WYSIWYG CSS?
by Sapphire (March 17, 2005)
In the past, I’ve written about one or two good WYSIWYG programs that help you write CSS visually, by showing you what it’s going to look like as you work. Now I’m going to talk about why none of these will do you a bit of good unless you learn CSS.
CSS is an amazingly versatile language. In it, you can choose link colors or build what looks like a heavy graphical button for your menus (but loads as quickly as HTML). You can style entire pages completely without tables, or you can just make sure your headers look a certain way. If you’re making a very simple site, you don’t need to know much. And any WYSIWYG CSS editor will do the job for you.

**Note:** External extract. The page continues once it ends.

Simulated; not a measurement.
{"formula": "FrCeSe2", "space_group": "R-3m", "property": "effective masses", "method": {"name": "r²SCAN+rVV10 without spin–orbit coupling or phonons, as the bare bands' conductivity masses, averaged over each edge's carriers at 300 K", "program": "The DFT code and BoltzTraP2 26.3.1"}, "notes": ["A carrier's mass is the harmonic mean over directions.", "The distance to the next band is the least at one k-point, among the states within 0.1 eV of the edge.", "The masses are averaged over magnetic domains.", "Spin–orbit coupling on its heavy atoms can change the masses markedly.", "The moments are held in their order, which a real crystal may have lost at 300 K. Another order, even of nearly the same energy, can halve or double a heavy mass.", "Values are capped at 50 mₑ. A heavier mass is only rough, and the interpolation's noise can make it far too light.", "The remaining notes are on the crystal's structure and ground state.", "Nearly all the compounds of Fr from which the hull is built are copies of like elements' compounds, so a missing competing phase is likelier than usual.", "r²SCAN leaves the 4f electron of trivalent Ce at the Fermi level, which can make an insulator a metal. A partly filled 4f shell has several states in r²SCAN, and a calculation can end in one that is up to 0.1 eV per atom above the lowest.", "r²SCAN+rVV10 can choose the wrong magnetic order, or give one to a crystal that really has none."], "caution": "Some of these results are doubtful; see the notes after them.", "values": {"electron_mass_mₑ": 3.4, "electron_masses_by_direction_mₑ": {"in the ab plane": 3.3, "along c": 3.8}, "electron_density_of_states_mass_mₑ": 4.0, "effective_density_of_conduction_states_at_300_K_per_cm3": 2e+20, "distance_to_the_next_conduction_band_of_its_spin_eV": 0.0, "hole_mass_mₑ": "over 50", "hole_masses_by_direction_mₑ": {"in the ab plane": "over 50", "along c": "over 50"}, "hole_density_of_states_mass_mₑ": 26, "effective_density_of_valence_states_at_300_K_per_cm3": 3.2e+21, "distance_to_the_next_valence_band_of_its_spin_eV": 1.53}, "structure": {"cell": {"a": 4.417, "c": 25.431}, "sites": [["Fr", "3a", 0, 0, 0], ["Ce", "3b", 0, 0, 0.5], ["Se", "6c", 0, 0, 0.229]], "relaxed_in": "r²SCAN+rVV10", "starting_structure": "a guess, made by putting other elements into another crystal's structure, with its cell estimated from like compounds, by learned potentials and a fit to DFT's volumes"}, "ground_state": {"method": "r²SCAN+rVV10", "program": "dft", "energy_above_hull_meV_per_atom": 0, "magnetic_order": "antiferromagnetic", "kind_of_order_is_decided_in_this_method": false}, "notes_on_the_results": {"notes": ["Holes: 74 mₑ in the ab plane and 5000 along c, with a harmonic mean of 110. Their density-of-states mass, with all bands and valleys, is 25.6 mₑ. At the edge's own wavevector, the next band of its spin lies 1.92 eV lower. Among the states within 0.1 eV of the edge, that vertical distance falls to about 1.53 eV.", "HSE06 puts a band edge in another valley, so the masses may differ from these.", "The gap of these bands, 0.93 eV, is well under HSE06's, 2.90, so their edges may be other states than the real ones, or have other shapes.", "The conduction band may be cerium's 4f, which r²SCAN misplaces.", "The magnetic cell is twice as large as the crystal's primitive cell. That folds the bands, so the next band can be the same one, brought from another wavevector.", "The remaining notes are on the crystal's structure and ground state.", "The magnetic order is undecided, since the lowest states are too close to rank with confidence.", "The gap depends on the order: in r²SCAN+rVV10 and on the same k-points, another state, with a net moment of 1.0 μB per formula unit, has a gap that is 0.07 eV narrower.", "Beside the open 4f shell of trivalent Ce, the gap in r²SCAN+rVV10 usually opens at the 4f levels, and one of this size was typically a third of HSE06's in our tests."], "on_the_method": {"known_error": "We have no test on magnets or on bands as narrow as its electrons' and holes', whose masses depend strongly on the functional, and whose real carriers often hop as small polarons."}}, "run_times": {"this_property": ["r²SCAN+rVV10 single point with band energies, 6 runs (8 atoms, 196 k-points, spin-polarised): from 53 s (bands at 237 k-points) to 2.4 min (bands at 260 k-points) on 16 vCPUs, summing to 9.6 min.", "BoltzTraP2, band interpolation and Boltzmann transport (8 atoms, 12 bands, 527 irreducible k-points): 7 s on 4 vCPUs (AMD EPYC).", "Together these used 2.6 vCPU-hours."]}}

But by tapping into CSS’s full potential, you unleash your ability to create spectacular websites that function beautifully and load quickly. CSS isn’t an alternative to HTML - it goes way beyond that. And WYSIWYG CSS editors can’t follow.
The bottom line: you have to know CSS, and you have to make sure your WYSIWYG program doesn’t limit what you’re allowed to write. For example, Listamatic will set you up with several really good codes for making complex and highly useful menus out of pure CSS. But do they plug-and-play in a wysiwyg editor? Not really, in my experience - except for Dreamweaver, and even it can be funky.

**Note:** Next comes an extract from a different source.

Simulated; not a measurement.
{"fragment": "CH3CH(CH)O", "formula": "C3H5O", "face": "C54-TiSi₂(131)", "about": "Part of a network of reactions for the thermal atomic layer deposition of TiSi2 on itself. The slab was cut from the crystal at rev-vdW-DF2's lattice (a = 4.805, b = 8.267, c = 8.541 Å), and is 7.5 Å thick, with its lowest 50% of atoms held and Si and Ti outermost. In rev-vdW-DF2 its surface energy is 10% above that of the lowest face that was tried, (111), at chemical potentials midway between those of the film's equilibria with its two neighbouring solids. In rev-vdW-DF2's tests of this slab with Cl, CO and an adatom, a finer k-mesh than the energies' moved an energy of adsorption by up to 0.01 eV (0.8%), a wider cell (where the site was the same) by 0.008 eV (0.5%), and more held layers by 0.01 eV (0.7%), where the percentages are of those energies' mean size. The film is taken to be this form of the crystal, though it may grow in another, or be amorphous.", "method": "Plane-wave PAW DFT. rev-vdW-DF2 made the structures and vibrations, from starts that learned potentials proposed, and r²SCAN+rVV10, optB88-vdW and RPBE are single points on those structures. optB88-vdW is close kin to rev-vdW-DF2, so their agreement shows little, and RPBE has no dispersion, so it binds large fragments too weakly. A star marks what is adsorbed. Each fragment is alone in its cell on a clean face, where a film that grows is crowded and rough. Energies are electronic, with no zero-point energy unless they say so. The slab is Ti24Si48, with its lowest 36 atoms held, in a cell of 1.11 nm² by 25 Å, with a dipole correction. Its k-mesh is 2×2 shifted for structures and 3×3 shifted for energies, which are extrapolated from a Gaussian smearing of 0.2 eV. Each energy had a search for lower electronic states. rev-vdW-DF2's also tested for a magnet, and the other methods have spin only where it found one. Free molecules and solids were relaxed in rev-vdW-DF2 too, in cells and meshes of their own, and each method has one cutoff for them and the slab. Atoms count as bonded within 1.22 times the sum of their covalent radii plus 0.1 Å, and hollows of different stacking aren't told apart.", "search": "The learned potential PET-MAD relaxed 112 starts, which were made by docking it at random sites. It then tried 64 changes to the lowest. Another learned potential relaxed 144 more starts. DFT relaxed 5 of the proposed structures.", "known_errors": ["Against 9 binding energies of H, O and small molecules on Ru, Rh and Ir, derived from measurements, the mean absolute error was 0.33 eV (29% of the mean size) in rev-vdW-DF2, 0.49 (43%) in r²SCAN+rVV10, 0.33 (29%) in optB88-vdW and 0.29 (25%) in RPBE. In rev-vdW-DF2, all of them were too strong. RPBE's error is mostly that of NH₃ and two alkanes, which it binds too weakly or not at all. In rev-vdW-DF2, 7 differences between them of over 0.2 eV (0.61 on average) were 25% off, and 100% had the right sign. So rev-vdW-DF2 missed our pass mark (0.2 eV and 25%, with differences under 50% off and 85% right in sign). Trends between faces are barely tested. No measured case had a halogen, a precursor or a large ligand, or was on Mo or a compound.", "A random 75 early fragments were searched again, about three times as hard and from another seed. In rev-vdW-DF2 that found a state over 0.1 eV lower (3% of a mean formation energy) in 6 of them, by at most 0.8 eV. The larger ones among them had had about 50 to 65 starts on PET-MAD, where later ones have 112."], "first_starts_that_became_something_else_on_PET-MAD": {"cyclo[CH(CH3)CHO]*": 5, "CH3C(CH)O* + H*": 5, "CH3CHCH* + O*": 1, "CH3C(CH2)O*": 1}, "formation_energy_eV": {"reaction": "3 CH4(g) + H2O(g) → CH3CH(CH)O* + 4.5 H2(g)", "rev-vdW-DF2": 1.21, "r²SCAN+rVV10": 1.48, "optB88-vdW": 1.11, "RPBE": 2.55, "range": "1.44 eV, 91% of their mean size (0.37 eV without RPBE)", "signs": "agree"}, "in_rev-vdW-DF2": {"bonded": "C to 1 Si and 2 Ti; H to 1 Ti; C to 1 Ti; O to 1 Ti", "bonds_to_the_slab_Å": {"C1–Si(s)": [1.86], "C1–Ti(s)": [2.16, 2.42], "H2–Ti(s)": [2.0], "C3–Ti(s)": [2.63], "O9–Ti(s)": [1.84]}, "own_bonds_Å": {"C1–H2": 1.13, "C1–C3": 1.54, "C3–H4": 1.11, "C3–C5": 1.52, "C5–H6": 1.1, "C5–H7": 1.1, "C5–H8": 1.1, "C3–O9": 1.43}, "bader_charge_e": -1.64, "bader_charges_e": {"C1": -1.19, "H2": -0.01, "C3": 0.52, "H4": 0.01, "C5": 0.03, "H6": 0.0, "H7": 0.02, "H8": 0.0, "O9": -1.02}, "work_function_eV": {"clean": 4.38, "with_it": 4.33}, "d_band_centre_of_the_bonded_atoms_when_clean_eV": 1.09, "largest_move_of_a_slab_atom_Å": 0.21, "wavenumbers_cm-1": "65 110 146 237 258 343 367 494 608 611 681 840 903 1029 1052 1085 1256 1277 1325 1346 1427 1437 2618 2883 2939 3007 3027", "poses_and_their_eV_above_it_on_the_structures_mesh": [["C to 1 Si and 2 Ti; H to 1 Ti; C to 1 Ti; O to 1 Ti", 0.0], ["C to 2 Si and 1 Ti; H to 1 Ti; O to 1 Si and 1 Ti", 0.21], ["C to 1 Si and 1 Ti; O to 1 Ti", 0.26]], "structure_Å": "C1 0.00 0.00 1.14; H2 -0.09 -1.10 1.39; C3 -0.40 0.81 2.39; H4 0.47 1.37 2.79; C5 -1.00 -0.08 3.47; H6 -1.85 -0.65 3.07; H7 -1.35 0.54 4.31; H8 -0.24 -0.78 3.84; O9 -1.37 1.78 1.97; Ti(s) -0.46 -1.24 -0.57; Ti(s) -1.44 1.67 0.13; Si(s) 1.34 0.57 -0.02"}, "run_times": ["a search for a fragment's poses with the learned potential PET-MAD (81 atoms): 483 s on 16 vCPUs (AMD EPYC).", "relaxations with a learned potential, and not DFT (81 atoms): 21 s on one shared H100.", "rev-vdW-DF2 relaxation of a slab, 6 runs (72 to 81 atoms): 31 to 208 s each on 16 vCPUs (AMD EPYC, Intel Xeon).", "rev-vdW-DF2 single point on a slab, with a search for lower electronic states, 3 runs (72 to 81 atoms): 14 to 661 s each on 16 vCPUs (AMD EPYC, Intel Xeon).", "r²SCAN+rVV10 single point on a slab, with a search for lower electronic states, 2 runs (72 to 81 atoms): 104 to 234 s each on 16 vCPUs (AMD EPYC, Intel Xeon).", "optB88-vdW single point on a slab, with a search for lower electronic states, 2 runs (72 to 81 atoms): 31 to 91 s each on 16 vCPUs (AMD EPYC).", "RPBE single point on a slab, with a search for lower electronic states, 2 runs (72 to 81 atoms): 36 to 40 s each on 16 vCPUs (Intel Xeon).", "rev-vdW-DF2 force constants of an adsorbate by finite differences in the DFT code, 2 runs (81 atoms): 392 to 475 s each on 16 vCPUs (AMD EPYC, Intel Xeon)."]}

Maybe the best way to think of WYSIWYG CSS editors is as starting points - launch platforms. Build the bare bones on them, but then move them into a text editor to really enhance the final product. If you use a program like Dreamweaver, sometimes it fails to properly render CSS in its own preview screen, even though it works just fine in the browser. So there’s really no shortcut - even with the very expensive programs out there - to figuring out the CSS on your own.
Bottom line? Use and abuse your WYSIWYGs at will. But don’t rely on them.